### What you need to do
Using the article on the Notre Dame anthem protests, which stands before the material, answer these questions.
1. In what year did Colin Kaepernick begin his protest of police brutality?
2. On what did dozens of students kneel at Notre Dame Stadium?
3. During which game at the start of the season did Shawn Wu see his schoolmate sitting during the anthem?

### Excerpt
......

Durrell Jackson has been protesting racial inequality at Notre Dame football games for two years.
The junior started right after Colin Kaepernick began his protest of police brutality in 2016. He remembers the reactions of other fans when he first sat during the national anthem. “I got this look from the people standing up next to me, like ‘What are you doing?!’ ” Jackson said by phone Monday. “I gave them a look, ‘Yeah, I’m doing it.’ ”
This past Saturday, at the last Notre Dame home game of the season, Jackson had plenty of company.
Dozens of students kneeled on the benches of Notre Dame Stadium, in part as a call to fellow students to pay attention to racial issues, in part because of a recent episode of police brutality in Indiana, and in part because of their faith.
“It’s a political issue and a faith issue,” Jackson said. “I’m a black Christian. I love life. I love my brother. I follow what Jesus had done and what he died for. Last time I checked, he died for others. [Racial inequality] is a problem that hit my faith and my politics. I have to go out there. I have to do this.”
Saturday’s protest made some waves, though, because of its size. Shawn Wu, a 20-year-old junior like Jackson, saw his schoolmate sitting during the anthem at the start of the season, during the Michigan game. “When the anthem started, I was on the edge,” Wu said. “I was not sure I was committed to this form of protest. I was undecided. I ended up not having the courage.”

......

### Data block
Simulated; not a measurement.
{"formula": "Cd2PbAs2", "space_group": "P-3m1", "property": "optical response and colour of a metal", "method": {"name": "r²SCAN+rVV10", "program": "dft", "known_error": "In our tests on 21 metals, its reflectance near 633 nm missed the measured one by 4 percentage points in the median, but by 19 to 28 in copper, TiN and AuAl₂, and in an earlier test by 38 in VN."}, "notes": ["The spectrum is that of independent particles, without local fields or spin–orbit coupling. The free electrons' damping isn't calculated, but taken as 0.1 eV. The transitions between bands are smeared by 0.1 eV, and their lifetimes, which would smooth peaks and dips, are left out.", "A reflectance is a flat surface's at normal incidence, and the colour is that of its mirror reflection in daylight. They and ε are means over polarisations. The film is free-standing and has that mean ε, and the sunlight is AM1.5G. The sphere is far smaller than the wavelength, and a value for a range is a mean over photon energy. The dip is the lowest clear local minimum from 390 to 750 nm, and its place is only rough."], "caution": "Some of these results are doubtful; see the notes after them.", "values": {"unscreened_plasma_energy_of_free_electrons_eV": null, "polarisation_of_plasmon_and_onset": "none, as they are those of the mean ε", "lowest_plasmon_eV": null, "interband_onset_eV": 0.52, "reflectance_percent": {"450 nm": 62, "550 nm": 58, "633 nm": 54, "650 nm": 55}, "permittivity_at_633_nm": {"ε1": 13, "ε2": 24}, "dip_in_reflectance": {"wavelength_nm": 610, "reflectance_percent": 53}, "interband_ε2": {"0.5 eV": 0.91, "0.75 eV": 4.9, "1 eV": 8.9, "1.25 eV": 19, "1.5 eV": 37, "2 eV": 23, "3 eV": 24, "5 eV": 5.7}, "colour_CIELAB": {"L*": 80, "a*": -3, "b*": -5, "C*": 6}, "sunlight_absorbed_by_an_opaque_piece_percent": 43, "daylight_through_a_10_nm_film_percent": 13, "width_of_hyperbolic_range_eV": 0.0, "absorption_of_a_small_sphere_in_water_um2_per_um3": {"400 to 700 nm": 8.0, "700 to 1350 nm": 1.7}, "mean_interband_ε2_from_800_to_2500_nm": 14}, "structure": {"cell": {"a": 4.449, "c": 7.285}, "sites": [["Cd", "2d", "1/3", "2/3", 0.3676], ["Pb", "1a", 0, 0, 0], ["As", "2d", "1/3", "2/3", 0.7568]], "relaxed_in": "r²SCAN+rVV10", "starting_structure": "a guess, made by putting other elements into another crystal's structure, and relaxing or resizing it with learned potentials"}, "ground_state": {"method": "r²SCAN+rVV10", "program": "dft", "energy_above_hull_meV_per_atom": 0, "magnetic_order": "none"}, "notes_on_the_results": {"notes": ["In this method it is a semimetal, whose few free carriers depend on how the Fermi level is smeared. Their plasma energy comes out about 0.4 eV (0.4 across c and 0.1 along c), which is too rough to count as a value, and the plasmon gets none either.", "Up to 8 eV, the mean ε₂ of the transitions between bands has local peaks of 39 at 1.6 eV, 40 at 2.4 eV and 7.8 at 5.5 eV. It first reaches 1 at 0.52 eV.", "At 633 nm, depending on the polarisation, it reflects 55% across c and 51% along c, a contrast of 3 points by the unrounded values.", "Between 0.5 and 5 eV, a small sphere of it in water absorbs with its most prominent peak at 4.56 eV, where its cross-section for each volume is 92 μm² per μm³ and ε is −3.0 + 5.2i for the polarisation that absorbs most. The sphere's plasmon needs ε₁ near −3.5 and a small ε₂.", "The remaining notes are on the crystal's structure and ground state.", "The ground state's bands, in r²SCAN+rVV10, touch or overlap only slightly, and that functional can close a real gap."]}, "run_times": {"this_property": ["r²SCAN+rVV10 single point with independent-particle optics (5 atoms, 576 k-points, 78 bands, k·p interpolation between the k-points): 45 s on 4 vCPUs (Intel Xeon)."]}}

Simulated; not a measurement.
{"formula": "Mg2Rh6N", "space_group": "Fm-3m", "property": "orbital make-up of the electronic states", "method": {"name": "r²SCAN, with Löwdin's projections of the states", "program": "our DFT code", "known_error": "In our tests on 61 crystals, our DFT code and VASP agreed within 0.05 eV on a centre and 1 point on a share nine times in ten, but another choice of orbitals often changes a share by 10 to 60% of itself, and typically moves a centre by 0.1 eV, or by 0.3 for an early metal's d and 0.7 for a metal's p."}, "notes": ["Our DFT code projects the states on free atoms' orbitals, made orthogonal by Löwdin's method, and our own script averages over energy, so counts and shares are approximate.", "A shell's centre is the mean energy of the middle 80% of its filled states, over all its element's atoms, and its marks are the means around their 10% and 90% points. Its count includes its share of the bonds, so a formally empty shell has one too.", "What a shell has below the lowest energy that is counted, as in the 2s bands of N, O and F, is left out, so its count can be short.", "Energies are from the Fermi level, and states are counted down to −12 eV. A shell may have gaps between its marks, so its centre is a mean and needn't be a level. Weight in a distant band can pull a mark far out, and the centre too.", "Densities of states are of both spins, and are converged to about 5%, except beside narrow peaks and in dips. Those at the Fermi level are averaged over about 0.1 eV, so beside a steep edge they take in its tail.", "The rest of the states lies in shells that aren't named, such as most elements' outer s, or in no orbital, as between the atoms. Most metals' empty p shells aren't projected on, so their neighbours' counts and shares take in part of that weight."], "values": {"filled_shells": {"Rh 4d": {"electrons_per_atom": 8.3, "centre_eV": -2.64, "lower_mark_eV": -5.0, "upper_mark_eV": -0.8}, "N 2p": {"electrons_per_atom": 3.9, "centre_eV": -7.24, "lower_mark_eV": -8.1, "upper_mark_eV": -2.4}}, "states_at_the_fermi_level_per_eV_per_atom": 0.66, "mean_states_per_eV_per_atom_in_ranges_from_the_fermi_level": {"−1.5 to 0 eV": 1.16, "−0.3 to 0 eV": 0.6, "0 to 0.3 eV": 0.74, "0 to 1.5 eV": 0.46}, "shares_at_the_fermi_level_percent": {"Rh 4d": 81, "N 2p": 3, "the rest": 16}, "states_at_the_fermi_level_per_eV_per_atom_of_its_element": {"Rh 4d": 0.8, "N 2p": 0.17}}, "structure": {"cell": {"a": 7.855}, "sites": [["Mg", "8c", 0.25, 0.25, 0.25], ["Rh", "24e", 0.2568, 0, 0], ["N", "4a", 0, 0, 0]], "relaxed_in": "r²SCAN", "starting_structure": "a calculated one from the Alexandria database"}, "ground_state": {"method": "r²SCAN", "program": "our DFT code", "energy_above_hull_meV_per_atom": 56, "magnetic_order": "none"}, "notes_on_the_results": {"notes": ["Within 1.5 eV of the Fermi level the density of states, per eV and atom and averaged over about 0.1 eV, is highest (2.09) at −1.05 eV. It stays above half of that from −1.73 to −0.68 eV, which reaches beyond those 1.5 eV. Within 1.5 eV of the Fermi level it is lowest (0.027) at +0.95 eV."]}, "run_times": {"this_property": ["Our DFT code, r²SCAN single point with density of states (9 atoms, 8×8×8 k-mesh, 15×15×15 k-mesh for the density of states): 27 s on 4 vCPUs (AMD EPYC)."]}}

......

### Solved exercise
1. 2016
2. The benches
3. The Michigan game